Re: [RFC PATCH] ceph: fix cross quota realms renames with new truncated files
From: Luis Henriques
Date: Wed Nov 11 2020 - 13:28:00 EST
Jeff Layton <jlayton@xxxxxxxxxx> writes:
> On Wed, 2020-11-11 at 15:39 +0000, Luis Henriques wrote:
>> When doing a rename across quota realms, there's a corner case that isn't
>> handled correctly. Here's a testcase:
>>
>> mkdir files limit
>> truncate files/file -s 10G
>> setfattr limit -n ceph.quota.max_bytes -v 1000000
>> mv files limit/
>>
>> The above will succeed because ftruncate(2) won't result in an immediate
>> notification of the MDSs with the new file size, and thus the quota realms
>> stats won't be updated.
>>
>> This patch forces a sync with the MDS every time there's an ATTR_SIZE that
>> sets a new i_size, even if we have Fx caps.
>>
>> Cc: stable@xxxxxxxxxxxxxxx
>> Fixes: dffdcd71458e ("ceph: allow rename operation under different quota realms")
>> URL: https://tracker.ceph.com/issues/36593
>> Signed-off-by: Luis Henriques <lhenriques@xxxxxxx>
>> ---
>> fs/ceph/inode.c | 11 ++---------
>> 1 file changed, 2 insertions(+), 9 deletions(-)
>>
>> diff --git a/fs/ceph/inode.c b/fs/ceph/inode.c
>> index 526faf4778ce..30e3f240ac96 100644
>> --- a/fs/ceph/inode.c
>> +++ b/fs/ceph/inode.c
>> @@ -2136,15 +2136,8 @@ int __ceph_setattr(struct inode *inode, struct iattr *attr)
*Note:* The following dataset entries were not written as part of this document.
Relaxed structures: W3MoN4

In W3MoN4, one N atom in 12 (next to 6 W) was replaced by C, O or F. All runs used one cell of 24 atoms, in which the atoms and the lattice relaxed.

W3MoN4 (P-6m2), relaxed in r2SCAN (VASP):
{"group": "P-6m2", "cell": {"a": 5.72, "c": 2.888}, "sites": [["Mo", "1f", "2/3", "1/3", 0.5], ["N", "1a", 0, 0, 0], ["N", "3j", 0.0043, 0.5021, 0], ["W", "3k", 0.1704, 0.3408, 0.5]]}

W3MoN4 (P-6m2), relaxed in PBE (VASP):
{"group": "P-6m2", "cell": {"a": 5.745, "c": 2.895}, "sites": [["Mo", "1f", "2/3", "1/3", 0.5], ["N", "1a", 0, 0, 0], ["N", "3j", 0.0044, 0.5022, 0], ["W", "3k", 0.17, 0.3401, 0.5]]}

C substituting for N (next to 6 W) in W3MoN4 (P-6m2), 1 in 12, relaxed in r2SCAN (VASP):
{"group": "R32", "cell": {"a": 9.943, "c": 8.608}, "sites": [["C", "3a", 0, 0, 0], ["Mo", "9e", 0, 0.6682, 0.5], ["N", "6c", 0, 0, 0.3323], ["N", "9d", 0, 0.4985, 0], ["N", "18f", 0.0017, 0.4986, 0.3338], ["W", "9e", 0, 0.1682, 0.5], ["W", "18f", 0.0007, 0.1674, 0.1651]]}

C substituting for N (next to 6 W) in W3MoN4 (P-6m2), 1 in 12, relaxed in PBE (VASP):
{"group": "R32", "cell": {"a": 9.978, "c": 8.641}, "sites": [["C", "3a", 0, 0, 0], ["Mo", "9e", 0, 0.6681, 0.5], ["N", "6c", 0, 0, 0.3323], ["N", "9d", 0, 0.4986, 0], ["N", "18f", 0.0015, 0.4987, 0.3337], ["W", "9e", 0, 0.1683, 0.5], ["W", "18f", 0.0006, 0.1675, 0.1652]]}

O substituting for N (next to 6 W) in W3MoN4 (P-6m2), 1 in 12, relaxed in r2SCAN (VASP):
{"group": "R32", "cell": {"a": 9.898, "c": 8.764}, "sites": [["Mo", "9e", 0, 0.6599, 0.5], ["N", "6c", 0, 0, 0.3355], ["N", "9d", 0, 0.5003, 0], ["N", "18f", 0.0044, 0.4991, 0.672], ["O", "3a", 0, 0, 0], ["W", "9e", 0, 0.1703, 0.5], ["W", "18f", 0.0027, 0.1786, 0.8274]]}

O substituting for N (next to 6 W) in W3MoN4 (P-6m2), 1 in 12, relaxed in PBE (VASP):
{"group": "R32", "cell": {"a": 9.946, "c": 8.783}, "sites": [["Mo", "9e", 0, 0.6612, 0.5], ["N", "6c", 0, 0, 0.3344], ["N", "9d", 0, 0.4997, 0], ["N", "18f", 0.0042, 0.4991, 0.6707], ["O", "3a", 0, 0, 0], ["W", "9e", 0, 0.1699, 0.5], ["W", "18f", 0.0017, 0.1776, 0.8275]]}

F substituting for N (next to 6 W) in W3MoN4 (P-6m2), 1 in 12, relaxed in r2SCAN (VASP):
{"group": "R32", "cell": {"a": 9.936, "c": 8.82}, "sites": [["F", "3a", 0, 0, 0], ["Mo", "9e", 0, 0.6575, 0.5], ["N", "6c", 0, 0, 0.337], ["N", "9d", 0, 0.5023, 0], ["N", "18f", 0.0077, 0.5016, 0.6759], ["W", "9e", 0, 0.1692, 0.5], ["W", "18f", 0.0033, 0.1835, 0.8233]]}

F substituting for N (next to 6 W) in W3MoN4 (P-6m2), 1 in 12, relaxed in PBE (VASP):
{"group": "R32", "cell": {"a": 9.984, "c": 8.836}, "sites": [["F", "3a", 0, 0, 0], ["Mo", "9e", 0, 0.6586, 0.5], ["N", "6c", 0, 0, 0.3363], ["N", "9d", 0, 0.5022, 0], ["N", "18f", 0.0073, 0.5014, 0.6744], ["W", "9e", 0, 0.169, 0.5], ["W", "18f", 0.0022, 0.1823, 0.8235]]}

>> if (ia_valid & ATTR_SIZE) {
>> dout("setattr %p size %lld -> %lld\n", inode,
>> inode->i_size, attr->ia_size);
>> - if ((issued & CEPH_CAP_FILE_EXCL) &&
>> - attr->ia_size > inode->i_size) {
>> - i_size_write(inode, attr->ia_size);
>> - inode->i_blocks = calc_inode_blocks(attr->ia_size);
>> - ci->i_reported_size = attr->ia_size;
>> - dirtied |= CEPH_CAP_FILE_EXCL;
>> - ia_valid |= ATTR_MTIME;
>> - } else if ((issued & CEPH_CAP_FILE_SHARED) == 0 ||
>> - attr->ia_size != inode->i_size) {
>> + if ((issued & (CEPH_CAP_FILE_EXCL|CEPH_CAP_FILE_SHARED)) ||
>> + (attr->ia_size != inode->i_size)) {
>> req->r_args.setattr.size = cpu_to_le64(attr->ia_size);
>> req->r_args.setattr.old_size =
>> cpu_to_le64(inode->i_size);
>
> Hmm...this makes truncates more expensive when we have caps. I'd rather
> not do that if we can help it.
Yeah, as I mentioned in the tracker, there's indeed a performance impact
with this fix. That's what made me add the RFC in the subject ;-)
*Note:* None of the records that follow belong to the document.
Relaxed structures: P63mc CdBr2(0001) [4H polytype] on P63/mmc BN(0001)

3 cells of CdBr2(0001) on 7 of BN(0001), with [1-100] along [5-4-10]; the film is strained by −4.2% and −4.2% in the plane and +4.5% along its normal. The learned potential PET-MAD placed the film on the substrate, for up to three pairs of terminations. DFT then relaxed up to 6 Å on each side of the interface, with the rest of the substrate held and the rest of the film rigid, and the same atoms of each slab alone.

The strained slab of P63mc CdBr2(0001) [4H polytype] alone (24 Br and 12 Cd atoms), relaxed in r2SCAN+rVV10:
36
Lattice="-1.2511 6.5011 0 -5.0046 -4.3341 0 0 0 36" pbc="T T F"
Br -4.308 -0.115 6.541
Br -0.557 0.606 6.541
Br -3.058 3.494 6.54
Cd -3.891 -2.282 8.188
Cd -2.64 1.331 8.192
Cd -1.389 4.941 8.19
Br -2.221 -0.838 9.832
Br -4.725 2.052 9.831
Br -0.969 2.775 9.833
Br -4.307 -0.109 13.053
Br -0.553 0.613 13.053
Br -3.055 3.502 13.053
Cd -2.222 -0.832 14.704
Cd -4.724 2.058 14.704
Cd -0.971 2.78 14.704
Br -3.891 -2.276 16.358
Br -2.64 1.336 16.358
Br -1.389 4.947 16.358
Br -4.309 -0.108 19.642
Br -0.555 0.614 19.642
Br -3.058 3.503 19.642
Cd -3.891 -2.275 21.297
Cd -2.639 1.337 21.297
Cd -1.388 4.949 21.297
Br -2.223 -0.83 22.953
Br -4.725 2.06 22.953
Br -0.972 2.782 22.953
Br -4.303 -0.11 26.175
Br -0.55 0.612 26.175
Br -3.052 3.501 26.175
Cd -2.218 -0.833 27.814
Cd -4.72 2.057 27.814
Cd -0.967 2.779 27.814
Br -3.887 -2.276 29.46
Br -2.636 1.336 29.46
Br -1.385 4.947 29.46

Relaxed structures: Bi2Te3 on GaSe

In the stack, the two sheets are strained by up to about 3% to share a cell.

The stack (Bi6Ga8Se8Te9), relaxed in r2SCAN+rVV10:
31
Lattice="7.5361 0 0 -3.768 6.5264 0 0 0 29.9246" pbc="T T F"
Se 0.001 2.176 7.009
Se 3.768 2.175 7.007
Se -1.884 5.438 7.008
Se 1.883 5.44 7.008
Ga 3.766 0.001 8.161
Ga -1.884 3.262 8.161
Ga 1.886 3.264 8.161
Ga -3.768 6.525 8.16
Ga 3.765 0.002 10.595
Ga 1.888 3.264 10.593
Ga 5.65 3.263 10.594
Ga 3.769 6.524 10.592
Se 0.01 2.174 11.741
Se 1.877 5.445 11.75
Se 3.77 2.177 11.763
Se -1.887 5.433 11.755
Te 2.827 0.176 15.356
Te -0.96 2.347 15.367
Te 2.83 4.513 15.36
Bi 0.31 0.169 17.092
Bi 4.078 2.346 17.09
Bi 0.31 4.522 17.092
Te 5.336 0.167 19.149
Te 1.562 2.345 19.15
Te -2.201 4.523 19.148
Bi 2.822 0.17 21.208
Bi -0.945 2.345 21.208
Bi 2.821 4.521 21.208
Te 0.309 0.17 22.935
Te 4.078 2.346 22.935
Te 0.31 4.521 22.935

Relaxed structures: Mo

The outermost plane of Mo on both faces of a (111) film of Mo was replaced by Nb, In or Au. The film has 14 atoms in its cell. They relaxed, at the in-plane lattice that an earlier step gave it.

A (111) film of Mo, about 13 Å thick, relaxed in PBE (GPAW):
14
Lattice="4.471 0 0 -2.2355 3.872 0 0 0 24.8643" pbc="T T F"
Mo 0 2.581 6.772
Mo 2.236 1.291 7.496
Mo 0 0 8.224
Mo 0 2.581 9.244
Mo 2.236 1.291 10.126
Mo 0 0 11.065
Mo 0 2.581 11.961
Mo 2.236 1.291 12.904
Mo 0 0 13.799
Mo 0 2.581 14.738
Mo 2.236 1.291 15.62
Mo 0 0 16.64
Mo 0 2.581 17.368
Mo 2.236 1.291 18.093

A (111) film of Mo, about 13 Å thick, with Nb for the outermost Mo, relaxed in PBE (GPAW):
14
Lattice="4.471 0 0 -2.2355 3.872 0 0 0 24.3404" pbc="T T F"
Nb 0 2.581 6.396
Mo 2.236 1.291 7.257
Mo 0 0 7.96
Mo 0 2.581 9
Mo 2.236 1.291 9.862
Mo 0 0 10.816
Mo 0 2.581 11.688
Mo 2.236 1.291 12.653
Mo 0 0 13.525
Mo 0 2.581 14.478
Mo 2.236 1.291 15.34
Mo 0 0 16.381
Mo 0 2.581 17.084
Nb 2.236 1.291 17.944

A (111) film of Mo, about 13 Å thick, with In for the outermost Mo, relaxed in PBE (GPAW):
14
Lattice="4.471 0 0 -2.2355 3.872 0 0 0 24.3404" pbc="T T F"
In 0 2.581 6.038
Mo 2.236 1.291 7.35
Mo 0 0 7.979
Mo 0 2.581 9.031
Mo 2.236 1.291 9.859
Mo 0 0 10.787
Mo 0 2.581 11.715
Mo 2.236 1.291 12.625
Mo 0 0 13.554
Mo 0 2.581 14.481
Mo 2.236 1.291 15.31
Mo 0 0 16.362
Mo 0 2.581 16.991
In 2.236 1.291 18.303

A (111) film of Mo, about 13 Å thick, with Au for the outermost Mo, relaxed in PBE (GPAW):
14
Lattice="4.471 0 0 -2.2355 3.872 0 0 0 24.3404" pbc="T T F"
Au 0 2.581 6.169
Mo 2.236 1.291 7.345
Mo 0 0 8.07
Mo 0 2.581 8.986
Mo 2.236 1.291 9.855
Mo 0 0 10.797
Mo 0 2.581 11.717
Mo 2.236 1.291 12.624
Mo 0 0 13.544
Mo 0 2.581 14.486
Mo 2.236 1.291 15.355
Mo 0 0 16.271
Mo 0 2.581 16.995
Au 2.236 1.291 18.172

> What about instead having the client mimic a fsync when there is a
> rename across quota realms? If we can't tell that reliably then we could
> also just do an effective fsync ahead of any cross-directory rename?
Ok, thanks for the suggestion. That may actually work, although it will
make the rename more expensive of course. I'll test that tomorrow and
eventually follow-up with a patch.
Cheers,
--
Luis